Question

What mass of carbon disulphide, $C{{S}_{2}}$ can be completely oxidized to $S{{O}_{2}}$ and $C{{O}_{2}}$ by the oxygen liberated when 325 g of $N{{a}_{2}}{{O}_{2}}$ react with water?
A) 316.67 g
B) 52.78 g
C) 633.33 g
D) 211.11 g

Answer 1

Hint: The Answer to this question lies in the concept of physical chemistry which is based on the calculation of number of moles of $N{{a}_{2}}{{O}_{2}}$ given and then calculating the number of moles of the reactants used to produce the product and then the mass of $C{{S}_{2}}$ which can be completely oxidised.

Complete Solution :
In the lower classes of chemistry, we have come across the concepts of physical chemistry which deals with the basic concepts of calculation of number of moles present in the given amount of the compound and related entities.
- Now, let us calculate the required answer in the similar method.
From the data given, we have.
325 g of $N{{a}_{2}}{{O}_{2}}$ is being reacted with water and now we have to find the number of moles of this compound.
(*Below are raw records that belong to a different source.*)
DFT results

La3Si2 (#127) by MACE-MPA-0 (machine-learned potential) -> formation energy from the elements -0.64 eV atom⁻¹
K3TaNbSbO9 (#38) by GGA-PBE (remark: doubtful: it includes the strain energy of another functional's geometry) -> formation energy from the elements -2.16 eV atom⁻¹
YLuSe2F2 (R-3m) by GGA-PBE -> formation energy from the elements -2.82 eV atom⁻¹
monoclinic Li2ZrO3 (C2/c) by GGA-PBE -> formation energy from the elements -2.75 eV atom⁻¹ [experiment: formation enthalpy = -1760.2 kJ/mol, or -3.0405 eV/atom (298.15 K)]
CaY2Te2Se2 (P2/m) by revPBE (remark: doubtful: it includes the strain energy of another functional's geometry) -> formation energy from the elements -1.67 eV atom⁻¹
ordered Sn0.5Ge0.5Se2 (#10), two-dimensional crystal, 1-layer by rev-vdW-DF2 (remark: doubtful: it includes the strain energy of another functional's geometry) -> formation energy from the elements -0.16 eV atom⁻¹
CuAu-type NaBi by r2SCAN+D4 (remark: doubtful: it includes the strain energy of another functional's geometry) -> formation energy from the elements -0.37 eV atom⁻¹ [experiment: formation enthalpy = -15.6 kcal/mol (298 K)]
ordered ZrAs1.25P0.75 (#6) by GGA-PBEsol -> formation energy from the elements -0.97 eV atom⁻¹
ScYN2 (#123) by r²SCAN (remark: doubtful: it includes the strain energy of another functional's geometry) -> formation energy from the elements -1.99 eV atom⁻¹
HfGe2N4 (#160) by GGA-PBEsol (remark: doubtful) -> formation energy from the elements -0.54 eV atom⁻¹
GeHf2N4 (Pm) by PET-OMAD-S (machine-learned potential) -> formation energy from the elements -1.06 eV atom⁻¹
Y3AlN4 (#215) by r²SCAN (remark: doubtful: it includes the strain energy of another functional's geometry) -> formation energy from the elements -1.55 eV atom⁻¹
La2Bi (I4/mmm) by PET-OMAD-S (machine-learned potential) -> formation energy from the elements -0.72 eV atom⁻¹
Bi2Sb4Te9, two-dimensional crystal by rSCAN (remark: doubtful: it includes the strain energy of another functional's geometry) -> formation energy from the elements -0.16 eV atom⁻¹
Si3Ge2Sn (P3m1) by LDA (remark: doubtful: it includes the strain energy of another functional's geometry) -> formation energy from the elements 0.09 eV atom⁻¹
ordered Ge0.5Si0.5O2 (#4) by GGA-PBE -> formation energy from the elements -2.12 eV atom⁻¹
HfZr2NbN4 (#187) by GGA-PBE (remark: doubtful: it includes the strain energy of another functional's geometry) -> formation energy from the elements -1.73 eV atom⁻¹
KNaLi2Te2 (Pmma) by PBE+D3(BJ) (remark: doubtful: it includes the strain energy of another functional's geometry) -> formation energy from the elements -1.05 eV atom⁻¹
Zn4CdS3Se2 (Cm) by PET-OMat-S (machine-learned potential) -> formation energy from the elements -0.73 eV atom⁻¹
GeBiSbSe4 (#160), two-dimensional crystal, 1-layer by r2SCAN+rVV10 (remark: doubtful: it includes the strain energy of another functional's geometry) -> formation energy from the elements -0.24 eV atom⁻¹
MgPbO2 (P4mm) by PBE+D3(BJ) -> formation energy from the elements -1.69 eV atom⁻¹
Pb3Sn3S3TeSe2 (#8) by GGA-PBE -> formation energy from the elements -0.45 eV atom⁻¹
ZrCu2Cd (#225) by GGA-PBE -> formation energy from the elements -0.18 eV atom⁻¹
Li4NaAg3S4 (#215) by SevenNet-0 (machine-learned potential) -> formation energy from the elements -0.79 eV atom⁻¹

This is as follows,
Molar mass of$N{{a}_{2}}{{O}_{2}}$ is $2\times 23+2\times 16 = 78~g/mol$
Therefore, number of moles of$N{{a}_{2}}{{O}_{2}}$given will be$ = \dfrac{325}{78} = 4.166~moles$
- Now, let us write the reaction that is taking place when $N{{a}_{2}}{{O}_{2}}$ react with water.
\[2N{{a}_{2}}{{O}_{2}}+2{{H}_{2}}O\to 4NaOH+{{O}_{2}}\]
Thus, by this equation we can say that 2 moles of $N{{a}_{2}}{{O}_{2}}$ gives 1 mole of ${{O}_{2}}$
Hence, 4.166 moles of$N{{a}_{2}}{{O}_{2}}$ gives $ =\dfrac{4.166}{2} = 2.08~ moles$ of ${{O}_{2}}$

- Now, let us calculate the number of moles of $C{{S}_{2}}$ required to react with oxygen which is based on the balanced equation shown below,
\[C{{S}_{2}}+3{{O}_{2}}\to C{{O}_{2}}+2S{{O}_{2}}\]
Now, the molar mass of $C{{S}_{2}}$ is 76 g/mol.
From the above chemical equation, we can say that 1 mole of $C{{S}_{2}}$ needs 3 moles of ${{O}_{2}}$
Thus, 2.083 moles of ${{O}_{2}}$ requires let us say ‘x’ moles of $C{{S}_{2}}$ to produce $S{{O}_{2}}$ and $C{{O}_{2}}$
Therefore, by simple cross multiplication rule,
\[x=\dfrac{2.083\times 1}{3}=0.6943~moles\] of $C{{S}_{2}}$
.Therefore, by these data we can calculate the mass of $C{{S}_{2}}$ that can be completely oxidised by 2.083 moles of ${{O}_{2}}$ and that is $ = 0.6943\times 76 = 52.76~g$
So, the correct answer is “Option B”.

Note: Important point to note is that the oxygen liberated by the reaction of $N{{a}_{2}}{{O}_{2}}$ with water is used for the oxidation of $C{{S}_{2}}$ and do not confuse this with the balanced equation as to which forms reactants and which forms the product.